Recent shows have featured topics such as the South Fork Wind Project, which is only the second commercial-scale offshore wind project approved in federal waters, how climate change relates to market risk, and business models for distributed energy resources.
Here’s a sampling of the environmental luminaries who stopped by the podcast: Harvard Law professors Richard Lazarus and Jody Freeman, who discussed the landmark Supreme Court case “West Virginia vs. The EPA; Joel Scata, a water and climate lawyer at the Natural Resources Defense Council; and Chet France, who served as a senior executive at the EPA.
Costing the Earth, from BBC radio
“Costing the Earth” is a monthly UK-based podcast. Most episodes are approximately 27 minutes long, and the show’s high production values make it an absolute joy to listen to. This eminently listenable podcast does an admirable job of discussing climate challenges and how we as individuals can deal with them.
Tom Heap, a broadcaster with a long and impressive history with the BBC, and Alice Roberts, a professor at the University of Birmingham, are the hosts.

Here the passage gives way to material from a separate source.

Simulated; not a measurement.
{"formula": "La2MnCrO6", "space_group": "P2_1/c", "property": "orbital make-up of the electronic states", "method": {"name": "r²SCAN+U (U = 1.7 eV on Mn and 1 eV on Cr), with Löwdin's projections of the states", "program": "our DFT code", "known_error": "In our tests on eleven compounds of Cr to Ni, VASP's U, which acts on other orbitals than our DFT code's, gave the d states 1 to 9 points more of the valence edge, in one made the lowest empty state another band's, and moved the d states' centre up by up to 0.4 eV and the anion's p down by up to 0.6 in the five where those were compared, while another choice of orbitals often changes a share by 10 to 60% of itself."}, "notes": ["Our DFT code projects the states on free atoms' orbitals, made orthogonal by Löwdin's method, and our own script averages over energy, so counts and shares are approximate.", "A shell's centre is the mean energy of the middle 80% of its filled states, over all its element's atoms, and its marks are the means around their 10% and 90% points. Its count includes its share of the bonds, so a formally empty shell has one too.", "What a shell has below the lowest energy that is counted, as in the 2s bands of N, O and F, is left out, so its count can be short.", "Energies are from the valence-band top, and states are counted down to −12 eV. A shell may have gaps between its marks, so its centre is a mean and needn't be a level. Weight in a distant band can pull a mark far out, and the centre too.", "The U lowers the filled states of the shell that it acts on and raises the empty ones, so these figures depend on its size.", "The shares of the highest filled and the lowest empty state are means over any states that are degenerate with them. Those within 0.3 eV can differ, since a flatter band nearby can outweigh that state.", "The rest of the states lies in shells that aren't named, such as most elements' outer s, or in no orbital, as between the atoms. Most metals' empty p shells aren't projected on, so their neighbours' counts and shares take in part of that weight.", "The d shell of La is wide enough to take in part of the neighbours' states, so its weight in the filled states can be too high.", "The f shell of La is empty in the free atom, so its count is mixed in from other states, and its weight in the filled states depends much on the projection.", "The remaining notes are on the crystal's structure and ground state.", "In our tests on oxides, the gap in r²SCAN with a U missed measured ones by 0.5 eV on average, and was about as often too wide as too narrow.", "r²SCAN+U can choose the wrong magnetic order, or give one to a crystal that really has none."], "caution": "The crystal's structure or ground state is in some doubt; see the notes after the results.", "values": {"filled_shells": {"La 5d": {"electrons_per_atom": 1.1, "centre_eV": -4.07, "lower_mark_eV": -5.8, "upper_mark_eV": -2.1}, "La 4f": {"electrons_per_atom": 0.2, "centre_eV": -3.09, "lower_mark_eV": -5.1, "upper_mark_eV": -1.7}, "Mn 3d": {"electrons_per_atom": 4.9, "centre_eV": -4.28, "lower_mark_eV": -6.1, "upper_mark_eV": -1.3}, "Cr 3d": {"electrons_per_atom": 4.1, "centre_eV": -2.72, "lower_mark_eV": -5.4, "upper_mark_eV": -0.7}, "O 2p": {"electrons_per_atom": 4.9, "centre_eV": -3.65, "lower_mark_eV": -5.7, "upper_mark_eV": -1.9}}, "shares_within_0.3_eV_of_the_valence_band_top_percent": {"O 2p": 45, "Mn 3d": 33, "Cr 3d": 14, "La 5d": 2, "La 4f": 1, "the rest": 5}, "shares_within_0.3_eV_of_the_conduction_band_bottom_percent": {"Mn 3d": 51, "O 2p": 24, "Cr 3d": 15, "La 5d": 1, "La 4f": 1, "the rest": 8}, "shares_of_the_highest_filled_state_percent": {"O 2p": 55, "Mn 3d": 40, "La 5d": 1, "La 4f": 1, "the rest": 4}, "shares_of_the_lowest_empty_state_percent": {"Mn 3d": 48, "Cr 3d": 22, "O 2p": 19, "La 5d": 1, "La 4f": 1, "the rest": 9}}, "structure": {"cell": {"a": 5.607, "b": 5.631, "c": 9.403, "beta": 125.93}, "sites": [["La", "4e", 0.258, 0.0329, 0.7506], ["Mn", "2a", 0, 0, 0], ["Cr", "2d", 0.5, 0, 0.5], ["O", "4e", 0.172, 0.014, 0.2436], ["O", "4e", 0.2611, 0.7111, 0.0392], ["O", "4e", 0.3271, 0.2201, 0.0384]], "relaxed_in": "r²SCAN+U (U = 1.7 eV on Mn and 1 eV on Cr)", "starting_structure": "a calculated one from the Materials Project"}, "ground_state": {"method": "r²SCAN+U", "program": "our DFT code", "energy_above_hull_meV_per_atom": 26, "magnetic_order": "antiferromagnetic"}, "notes_on_the_results": {"notes": ["The remaining notes are on the crystal's structure and ground state.", "Another structure of this formula, one from the Materials Project in space group P-1, lies 6 meV per atom below the crystal.", "The electrons with a U may settle in several states, and this is the lowest that a search found in this cell."]}, "run_times": {"this_property": ["Our DFT code, r²SCAN+U single point with density of states (20 atoms, 100 k-points, 800-point k-mesh for the density of states, spin-polarised): 9.8 min on 16 vCPUs (AMD EPYC)."]}}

The show has had many intriguing guests over the years. Highlights include Isabella Tree, an award-winning author and travel writer; Dame Glenys Stacey, a solicitor serving as chair of the UK’s Office for Environmental Protection; and Mark Ruffalo, who talked about “Dark Waters,” the film he starred in that exposed the dangerous chemical that poisoned thousands of individuals.

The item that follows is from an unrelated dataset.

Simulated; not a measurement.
{"fragment": "CH3CH2OH", "formula": "C2H6O", "face": "Co(0001)", "about": "Part of a network of reactions for the thermal atomic layer deposition of Co on itself. The slab was cut from the crystal at rev-vdW-DF2's lattice (a = 2.478, c = 4.003 Å), and is 6.0 Å thick, with its lowest 50% of atoms held. It's a magnet in rev-vdW-DF2, with up to 1.7 μB on an atom, and the learned potentials that proposed its structures take no spin. In rev-vdW-DF2's tests of this slab with Cl, CO and an adatom, a finer k-mesh than the energies' moved an energy of adsorption by up to 0.02 eV (1.2%), a wider cell (where the site was the same) by 0.01 eV (0.7%), and more held layers by 0.02 eV (0.9%), where the percentages are of those energies' mean size. r²SCAN+rVV10 makes the clean slab a stronger magnet than rev-vdW-DF2 does (1.80 μB an atom against 1.67), and can stand apart on it: counted from CH₄ and H₂, it puts a C atom 0.67 eV higher, against at most 0.13 on the pure metals without spin.", "method": "Plane-wave PAW DFT. rev-vdW-DF2 made the structures and vibrations, from starts that learned potentials proposed, and r²SCAN+rVV10, optB88-vdW and RPBE are single points on those structures. optB88-vdW is close kin to rev-vdW-DF2, so their agreement shows little, and RPBE has no dispersion, so it binds large fragments too weakly. A star marks what is adsorbed. Each fragment is alone in its cell on a clean face, where a film that grows is crowded and rough. Energies are electronic, with no zero-point energy unless they say so. The slab is Co64, with its lowest 32 atoms held, in a cell of 0.85 nm² by 25 Å, with a dipole correction. Its k-mesh is 2×2 shifted for structures and 3×3 shifted for energies, which are extrapolated from a Gaussian smearing of 0.2 eV. Each energy had a search for lower electronic states. rev-vdW-DF2's also tested for a magnet, and the other methods have spin only where it found one. Free molecules and solids were relaxed in rev-vdW-DF2 too, in cells and meshes of their own, and each method has one cutoff for them and the slab. Atoms count as bonded within 1.22 times the sum of their covalent radii plus 0.1 Å, and hollows of different stacking aren't told apart.", "search": "The learned potential PET-MAD relaxed 112 starts, which were made by docking it at random sites. It then tried 64 changes to the lowest. Another learned potential relaxed 144 more starts. DFT relaxed 5 of the proposed structures.", "known_errors": ["Against 9 binding energies of H, O and small molecules on Ru, Rh and Ir, derived from measurements, the mean absolute error was 0.33 eV (29% of the mean size) in rev-vdW-DF2, 0.49 (43%) in r²SCAN+rVV10, 0.33 (29%) in optB88-vdW and 0.29 (25%) in RPBE. In rev-vdW-DF2, all of them were too strong. RPBE's error is mostly that of NH₃ and two alkanes, which it binds too weakly or not at all. In rev-vdW-DF2, 7 differences between them of over 0.2 eV (0.61 on average) were 25% off, and 100% had the right sign. So rev-vdW-DF2 missed our pass mark (0.2 eV and 25%, with differences under 50% off and 85% right in sign). Trends between faces are barely tested. No measured case had a halogen, a precursor or a large ligand, or was on Mo or a compound.", "A random 75 early fragments were searched again, about three times as hard and from another seed. In rev-vdW-DF2 that found a state over 0.1 eV lower (3% of a mean formation energy) in 6 of them, by at most 0.8 eV. The larger ones among them had had about 50 to 65 starts on PET-MAD, where later ones have 112."], "adsorption_energy_eV": {"reaction": "CH3CH2OH(g) → CH3CH2OH*", "rev-vdW-DF2": -0.64, "r²SCAN+rVV10": -0.78, "optB88-vdW": -0.7, "RPBE": 0.07, "range": "0.85 eV, 155% of their mean size (0.14 eV without RPBE)", "signs": "differ"}, "formation_energy_eV": {"reaction": "2 CH4(g) + H2O(g) → CH3CH2OH* + 2 H2(g)", "rev-vdW-DF2": 1.03, "r²SCAN+rVV10": 1.06, "optB88-vdW": 0.95, "RPBE": 2.0, "range": "1.05 eV, 83% of their mean size (0.11 eV without RPBE)", "signs": "agree"}, "desorption": {"about": "Whole, by detailed balance with an ideal gas, assuming that every collision sticks with no barrier, on 15 sites a nm². It may react sooner. The adsorbate's atoms vibrate harmonically on a rigid slab, with imaginary modes and those under 50 cm⁻¹ raised to that, which understates the entropy of what is loosely bound.", "°C": [200, 300, 400], "rev-vdW-DF2_zero_point_change_on_adsorbing_eV": 0.03, "free_energy_of_adsorption_at_10_Pa_eV": {"rev-vdW-DF2": [0.56, 0.8, 1.03], "r²SCAN+rVV10": [0.41, 0.65, 0.89], "optB88-vdW": [0.5, 0.73, 0.97]}, "log10_rate_constant_per_s": {"rev-vdW-DF2": [10.0, 11.0, 11.7], "r²SCAN+rVV10": [8.5, 9.8, 10.6], "optB88-vdW": [9.4, 10.5, 11.2], "range": [1.5, 1.2, 1.1]}, "unbound_at_this_structure_or_too_weakly_bound_for_a_rate_in": ["RPBE"]}, "in_rev-vdW-DF2": {"bonded": "O to 1 Co", "bonds_to_the_slab_Å": {"O8–Co(s)": [2.14]}, "own_bonds_Å": {"C1–H2": 1.1, "C1–H3": 1.1, "C1–H4": 1.1, "C1–C5": 1.51, "C5–H6": 1.1, "C5–H7": 1.1, "C5–O8": 1.46, "O8–H9": 0.98}, "bader_charge_e": -0.0, "bader_charges_e": {"C1": 0.02, "H2": -0.01, "H3": 0.01, "H4": 0.01, "C5": 0.45, "H6": 0.01, "H7": 0.03, "O8": -1.07, "H9": 0.55}, "work_function_eV": {"clean": 5.21, "with_it": 4.1}, "d_band_centre_of_the_bonded_atoms_when_clean_eV": -1.39, "moment_of_the_cell_μB": {"clean": 106.89, "with_it": 106.75}, "largest_move_of_a_slab_atom_Å": 0.11, "wavenumbers_cm-1": "47 62 72 88 144 199 279 345 425 774 840 1002 1031 1091 1221 1296 1347 1364 1421 1429 1448 2906 2933 2965 2986 3005 3581", "poses_and_their_eV_above_it_on_the_structures_mesh": [["O to 1 Co", 0.0], ["O to 1 Co", 0.02]], "structure_Å": "C1 0.00 0.00 3.51; H2 0.82 0.59 3.95; H3 -0.28 -0.78 4.23; H4 0.38 -0.49 2.60; C5 -1.20 0.86 3.20; H6 -1.62 1.33 4.10; H7 -2.01 0.28 2.71; O8 -0.90 1.92 2.24; H9 -0.10 2.40 2.53; Co(s) -0.87 1.77 0.11"}, "run_times": ["a search for a fragment's poses with the learned potential PET-MAD (73 atoms): 787 s on 16 vCPUs (Intel Xeon).", "relaxations with a learned potential, and not DFT (73 atoms): 23 s on one shared H100.", "rev-vdW-DF2 relaxation of a slab, 6 runs (64 to 73 atoms): 82 to 916 s each on 16 vCPUs (AMD EPYC, Intel Xeon).", "rev-vdW-DF2 single point on a slab, with a search for lower electronic states, 3 runs (64 to 73 atoms): 125 to 431 s each on 16 vCPUs (AMD EPYC, Intel Xeon).", "r²SCAN+rVV10 single point on a slab, with a search for lower electronic states, 2 runs (64 to 73 atoms): 301 to 578 s each on 16 vCPUs (AMD EPYC, Intel Xeon).", "optB88-vdW single point on a slab, with a search for lower electronic states, 2 runs (64 to 73 atoms): 136 to 209 s each on 16 vCPUs (AMD EPYC).", "RPBE single point on a slab, with a search for lower electronic states, 2 runs (64 to 73 atoms): 103 to 176 s each on 16 vCPUs (AMD EPYC, Intel Xeon).", "rev-vdW-DF2 force constants of an adsorbate by finite differences in the DFT code, 2 runs (73 atoms): 854 to 873 s each on 16 vCPUs (Intel Xeon)."]}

In the past few years, shows talked about what the British countryside would look like if everyone became a vegan, the topsy turvy effect climate change is having on UK rivers, and how the Iron Curtain became an accidental wildlife haven.
“Broken Ground” is produced by the Southern Environmental Law Center. Once a month, it explores environmental issues unique to the Southern United States. Claudine Ebeid McElwain is your host.
If this is the kind of thing that interests you, you’ll want to listen to every information-packed episode. Hearing from the residents directly affected by climate issues is an intriguing approach that packs an emotional punch sorely lacking from many similar podcasts.
The meticulous and detailed research that goes into each story is impressive. You’ll gain a comprehensive understanding of the nuances of Southern environmental law and how it applies to people living in the region. It’s essential listening for ecological policy enthusiasts.
Recent episodes have featured the battle for environmental justice, the steep rise in ocean levels and what it means for Southern ecological policy, and the inherent inequities in climate change regulations.
Guests on the show have included Brenda Mallory, who chairs the Council on Environmental Quality in the Biden Administration; Chandra Taylor, senior attorney in the Southern Environmental Law Center’s Chapel Hill office; and Catherine Coleman Flowers, an environmental and climate justice activist.
“TILClimate” is for impassioned environmental warriors with short attention spans. Each 15-minute episode tells you everything you need to know about the most pressing environmental issues of our time.
This award-winning podcast produced by MIT aims to lift the mind-deadening fog when it comes to climate change by breaking down complex issues so they’re easily understandable. The host is Laur Hesse Fisher, who also leads the development and execution of public engagement on climate change for ESI (Environmental Science Institute).
The episodes are blessedly free from scientific jargon, which means you don’t have to be a climate scientist to enjoy the podcast. This is approachable, science-based journalism at its best.
Recent shows have delved into the surprising connection between the foods we eat and climate change, the not-so-obvious costs of global warming, and how we can keep our food system resilient in an era of massive climate shifts.
Past shows featured people like Dr. Cynthia Rosenzweig, a climatologist at NASA Goddard Institute for Space Studies, who helped pioneer the study of climate change and agriculture; Niall Mac Dowell, a professor at Imperial College London; and Professor James Renwick, a prominent New Zealand climatologist.